My solution to 3 and 4.
I found convenient to solve 3 and 4 together, at one time. The solution is quite long, but something can be left out (I wrote it for sake of completeness).
A. Reduction to a standard BVP with Robin BCs.
There is a standard trick to reduce your inhomogeneous BCs to homogeneous ones, in order to obtain a BVP with classical Robin BCs.
First of all, you have to find a function $u_0\in W^{1,2}(0,1)$ which satisfies you BCs. It seems reasonable to look for such $u_0$ in the simple form $\alpha x+\beta$, with $\alpha ,\beta$ parameters to be determined imposing the BCs; it is easily seen that $u_0(x):= -3/2 x+5$ satisfies $u_0(0)=5$ and $u_0(1)+u_0^\prime (1)=2$.
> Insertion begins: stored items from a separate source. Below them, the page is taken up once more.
crystal; case; functional; remark; result
amorphous Ga₂O₃ (a-Ga₂O₃); "O atom (neighbours Ga at 1.87 Å (which has 4 O), Ga at 1.88 Å (5 O), Ga at 1.89 Å (4 O); 2.4 Å from the defect) at an O vacancy (charge 0; the missing O was bonded to 4 Ga; nearest metals Ga at 1.5 Å, Ga at 1.8 Å, Ga at 2.3 Å, Ga at 2.3 Å and Ga at 3.4 Å)"; r2SCAN; "such values missed their lab check; a learned potential made the glass"; "quadrupole coupling C_Q of ¹⁷O 7.29 MHz; field-gradient asymmetry η 0.14"
amorphous InGaZnO4 (cooled at 3 K/ps); O atom (bonded to 2 In and 2 Zn at 2.00 to 2.21 Å), defect-free, quenched sample 3; r2SCAN; "such values missed their lab check; a learned potential made the glass"; "quadrupole coupling C_Q of ¹⁷O 3.04 MHz; field-gradient asymmetry η 0.41"
amorphous indium zinc oxide with an atomic In:Zn ratio of 1:3; "O atom (bonded to 3 In and 1 Zn; 3.05 Å from the defect) at an O vacancy holding two H (charge +2; as one H on metal and a hydroxyl; the missing O was bonded to 1 In and 3 Zn; nearest metals Zn at 2.0 Å, Zn at 2.3 Å, Zn at 2.4 Å, In at 2.4 Å and Zn at 3.2 Å)"; r2SCAN; "such values missed their lab check; a learned potential made the glass"; "quadrupole coupling C_Q of ¹⁷O 2.87 MHz; field-gradient asymmetry η 0.33"
amorphous indium zinc oxide with an atomic In:Zn ratio of 2:1; "O atom (bonded to 3 In; 2.91 Å from the defect) at an O vacancy (charge 0; the missing O was bonded to 3 In; nearest metals In at 1.7 Å, In at 1.8 Å, In at 2.8 Å, In at 3.3 Å and In at 3.7 Å)"; HSE06 on r2SCAN geometries; "such values missed their lab check; a learned potential made the glass"; quadrupole coupling C_Q of ¹⁷O 2.86 MHz
amorphous indium zinc oxide with an atomic In:Zn ratio of 1:1; "O atom (bonded to 3 In and 1 Zn; 3.42 Å from the defect) at interstitial H (charge +1; as a hydroxyl; nearest metals Zn at 2.4 Å, Zn at 2.6 Å, In at 2.6 Å, In at 2.8 Å and In at 3.0 Å)"; LAK on r2SCAN geometries; "such values missed their lab check; a learned potential made the glass; the sign means little, as η is near 1"; quadrupole coupling C_Q of ¹⁷O 2.14 MHz
non-crystalline In–Ga–Zn oxide with [In]:[Ga]:[Zn] = 1:4:1; O atom (bonded to 2 Ga and 1 Zn at 1.88 to 1.91 Å), pristine structure from quench run 2; r2SCAN; "such values missed their lab check; a learned potential made the glass"; "quadrupole coupling C_Q of ¹⁷O 6.19 MHz; field-gradient asymmetry η 0.34"
non-crystalline In–Ga–Zn oxide with [In]:[Ga]:[Zn] = 5:1:6; "O atom (bonded to 3 In and 2 Zn; to 3 In and 1 Zn without the defect; 2.42 Å from the defect) at an O vacancy holding one H (charge +1; as H on metal; the missing O was bonded to 2 In and 2 Zn; nearest metals Zn at 2.0 Å, In at 2.3 Å, Zn at 2.4 Å, In at 2.5 Å and Zn at 2.9 Å)"; LAK on r2SCAN geometries; "such values missed their lab check; a learned potential made the glass"; quadrupole coupling C_Q of ¹⁷O 1.80 MHz
amorphous In-Ga-Zn oxide (In:Ga:Zn = 10:1:1); "O atom (bonded to 2 In, 1 Ga and 1 Zn; 2.92 Å from the defect) at an O vacancy holding one H (charge -1; as H on metal; the missing O was bonded to 3 In; nearest metals Ga at 1.6 Å, In at 2.1 Å, In at 2.1 Å, In at 2.2 Å and In at 3.9 Å)"; HSE06 on r2SCAN geometries; "such values missed their lab check; a learned potential made the glass; it may ionize in a larger cell; metals trap two of the electrons, and in HSE06 such forms are almost never as stable as charge +1"; quadrupole coupling C_Q of ¹⁷O 2.70 MHz
non-crystalline In–Ga–Zn oxide with [In]:[Ga]:[Zn] = 1:1:4; "O atom (bonded to 2 In and 2 Zn; to 1 In, 1 Ga and 2 Zn without the defect; 2.52 Å from the defect) at interstitial H (charge -1; as H on metal; nearest metals Ga at 1.5 Å, In at 2.3 Å, Zn at 2.5 Å, Zn at 2.5 Å and Zn at 3.1 Å)"; r2SCAN; "such values missed their lab check; a learned potential made the glass; usually not the lowest form at this charge; includes a lasting rearrangement of the glass"; "quadrupole coupling C_Q of ¹⁷O 1.82 MHz; field-gradient asymmetry η 0.53"
non-crystalline In–Ga–Zn oxide with [In]:[Ga]:[Zn] = 2:3:1; "O atom (bonded to 1 In and 2 Ga; 3.66 Å from the defect) at interstitial H (charge -1; as a hydroxyl; nearest metals Ga at 2.5 Å, Ga at 2.7 Å, In at 2.8 Å, In at 3.0 Å and Ga at 3.2 Å)"; LAK on r2SCAN geometries; "such values missed their lab check; a learned potential made the glass; it may ionize in a larger cell; metals trap two of the electrons, and in HSE06 such forms are almost never as stable as charge +1"; quadrupole coupling C_Q of ¹⁷O 4.97 MHz
amorphous In-Ga-Zn oxide (In:Ga:Zn = 2:1:1); O atom (bonded to 2 In and 1 Ga at 1.86 to 2.14 Å), defect-free, quenched sample 4; HSE06 on r2SCAN geometries; "such values missed their lab check; a learned potential made the glass"; quadrupole coupling C_Q of ¹⁷O 5.83 MHz
non-crystalline In–Ga–Zn oxide with [In]:[Ga]:[Zn] = 1:3:6; "O atom (bonded to 1 Ga and 2 Zn; 3.81 Å from the defect) at an O vacancy holding one H (charge +1; as H on metal; the missing O was bonded to 1 In, 1 Ga and 2 Zn; nearest metals Ga at 1.9 Å, Zn at 2.0 Å, Zn at 2.4 Å, In at 2.8 Å and Zn at 3.6 Å)"; r2SCAN; "such values missed their lab check; a learned potential made the glass"; "quadrupole coupling C_Q of ¹⁷O 5.53 MHz; field-gradient asymmetry η 0.29"
non-crystalline In–Ga–Zn oxide with [In]:[Ga]:[Zn] = 4:1:1; "O atom (bonded to 3 In; to 3 In and 1 Zn without the defect; 3.46 Å from the defect) at interstitial H (charge -1; as H on metal; nearest metals In at 1.8 Å, In at 2.5 Å, In at 2.9 Å, Zn at 3.3 Å and Zn at 3.5 Å)"; HSE06 on r2SCAN geometries; "such values missed their lab check; a learned potential made the glass; usually not the lowest form at this charge; includes a lasting rearrangement of the glass"; quadrupole coupling C_Q of ¹⁷O 5.15 MHz
amorphous indium gallium oxide with an atomic In:Ga ratio of 1:2; "O atom (bonded to 2 In and 2 Ga; 3.77 Å from the defect) at an O vacancy holding one H (charge +1; as H on metal; the missing O was bonded to 4 In; nearest metals In at 2.1 Å, In at 2.2 Å, In at 2.3 Å, Ga at 3.3 Å and In at 3.6 Å)"; HSE06 on r2SCAN geometries; "such values missed their lab check; a learned potential made the glass"; quadrupole coupling C_Q of ¹⁷O 3.02 MHz
amorphous indium zinc oxide with an atomic In:Zn ratio of 5:1; "O atom (bonded to 4 In; 3.15 Å from the defect) at an O vacancy (charge 0; the missing O was bonded to 4 In; nearest metals In at 2.1 Å, In at 2.2 Å, In at 2.6 Å, In at 2.7 Å and Zn at 3.3 Å)"; LAK on r2SCAN geometries; "such values missed their lab check; a learned potential made the glass; the structure isn't a minimum in HSE06"; quadrupole coupling C_Q of ¹⁷O 2.31 MHz
non-crystalline In–Ga–Zn oxide with [In]:[Ga]:[Zn] = 4:2:3; "O atom (bonded to 1 In, 1 Ga and 2 Zn; 2.94 Å from the defect) at an O vacancy holding two H (charge +2; as one H on metal and a hydroxyl; the missing O was bonded to 2 In and 2 Ga; nearest metals Ga at 1.8 Å, Ga at 2.2 Å, In at 2.4 Å, In at 2.5 Å and Zn at 3.5 Å)"; r2SCAN; "such values missed their lab check; a learned potential made the glass"; "quadrupole coupling C_Q of ¹⁷O 4.79 MHz; field-gradient asymmetry η 0.19"
non-crystalline In–Ga–Zn oxide with [In]:[Ga]:[Zn] = 1:1:2; "O atom (bonded to 1 In and 2 Zn; 2.88 Å from the defect) at interstitial H (charge -1; as H on metal; nearest metals Zn at 1.7 Å, In at 2.0 Å, Zn at 2.5 Å, Ga at 3.1 Å and Zn at 3.1 Å)"; HSE06 on r2SCAN geometries; "such values missed their lab check; a learned potential made the glass; usually not the lowest form at this charge; the sign means little, as η is near 1"; quadrupole coupling C_Q of ¹⁷O -4.45 MHz
non-crystalline In–Ga–Zn oxide with [In]:[Ga]:[Zn] = 5:1:3; O atom (bonded to 3 In at 2.12 to 2.18 Å), pristine structure from quench run 1; r2SCAN; "such values missed their lab check; a learned potential made the glass"; "quadrupole coupling C_Q of ¹⁷O 4.23 MHz; field-gradient asymmetry η 0.53"
non-crystalline In–Ga–Zn oxide with [In]:[Ga]:[Zn] = 1:2:1; "O atom (bonded to 1 In and 2 Ga; 3.25 Å from the defect) (the lower in coupling of 2 such) at an O vacancy (charge +2; the missing O was bonded to 2 In and 1 Ga; nearest metals Ga at 2.0 Å, In at 2.0 Å, In at 2.9 Å, In at 3.4 Å and Ga at 3.5 Å)"; HSE06 on r2SCAN geometries; "such values missed their lab check; a learned potential made the glass; includes a lasting rearrangement of the glass"; quadrupole coupling C_Q of ¹⁷O 6.08 MHz
non-crystalline In–Ga–Zn oxide with [In]:[Ga]:[Zn] = 2:2:1; O atom (bonded to 3 Ga at 1.82 to 1.91 Å), pristine structure from quench run 5; r2SCAN with semicore states; "such values missed their lab check; a learned potential made the glass; the sign means little, as η is near 1"; quadrupole coupling C_Q of ¹⁷O -2.59 MHz
amorphous In₂O₃ (a-In₂O₃); O atom (bonded to 3 In at 2.04 to 2.24 Å), pristine structure from quench run 2; r2SCAN with semicore states; "such values missed their lab check; a learned potential made the glass"; quadrupole coupling C_Q of ¹⁷O -3.99 MHz
non-crystalline In–Ga–Zn oxide with [In]:[Ga]:[Zn] = 3:1:2; O atom (bonded to 2 In and 1 Zn at 1.91 to 2.07 Å), pristine structure from quench run 1; LAK on r2SCAN geometries; "such values missed their lab check; a learned potential made the glass"; quadrupole coupling C_Q of ¹⁷O 4.06 MHz
amorphous In-Ga-Zn oxide (In:Ga:Zn = 2:1:3); "O atom (bonded to 1 In and 3 Zn; 3.06 Å from the defect) at interstitial H (charge -1; as a hydroxyl; nearest metals Zn at 2.3 Å, Zn at 2.4 Å, Zn at 2.5 Å, In at 2.5 Å and Zn at 2.7 Å)"; HSE06 on r2SCAN geometries; "such values missed their lab check; a learned potential made the glass; it may ionize in a larger cell; metals trap two of the electrons, and in HSE06 such forms are almost never as stable as charge +1; includes a lasting rearrangement of the glass; the sign means little, as η is near 1"; quadrupole coupling C_Q of ¹⁷O 1.57 MHz
amorphous indium gallium oxide with an atomic In:Ga ratio of 1:1; O atom (bonded to 1 In and 3 Ga at 1.87 to 2.30 Å), pristine structure from quench run 2; r2SCAN with semicore states; "such values missed their lab check; a learned potential made the glass"; quadrupole coupling C_Q of ¹⁷O 3.38 MHz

Now, set $w=u-u_0$, in such a way that $w\in W^{1,2}(0,1)$ satisfies the Robin BCs: $w(0)=0 \qquad \text{and}\qquad w(1)+w^\prime (1)=0 \; ;$ hence $u$ solves the problem: $\begin{cases} -u^{\prime \prime} +u^\prime =e^x &\text{, in } ]0,1[ \\ u(0)=5 \\ u(1)+u^\prime (1)=2\end{cases}$ if and only if $w$ solves: $\tag{R} \begin{cases} -w^{\prime \prime} +w^\prime =e^x +\frac{3}{2} &\text{, in } ]0,1[ \\ w(0)=0 \\ w(1)+w^\prime (1)=0\end{cases}$ which is the aforementioned problem with standard Robin BCs.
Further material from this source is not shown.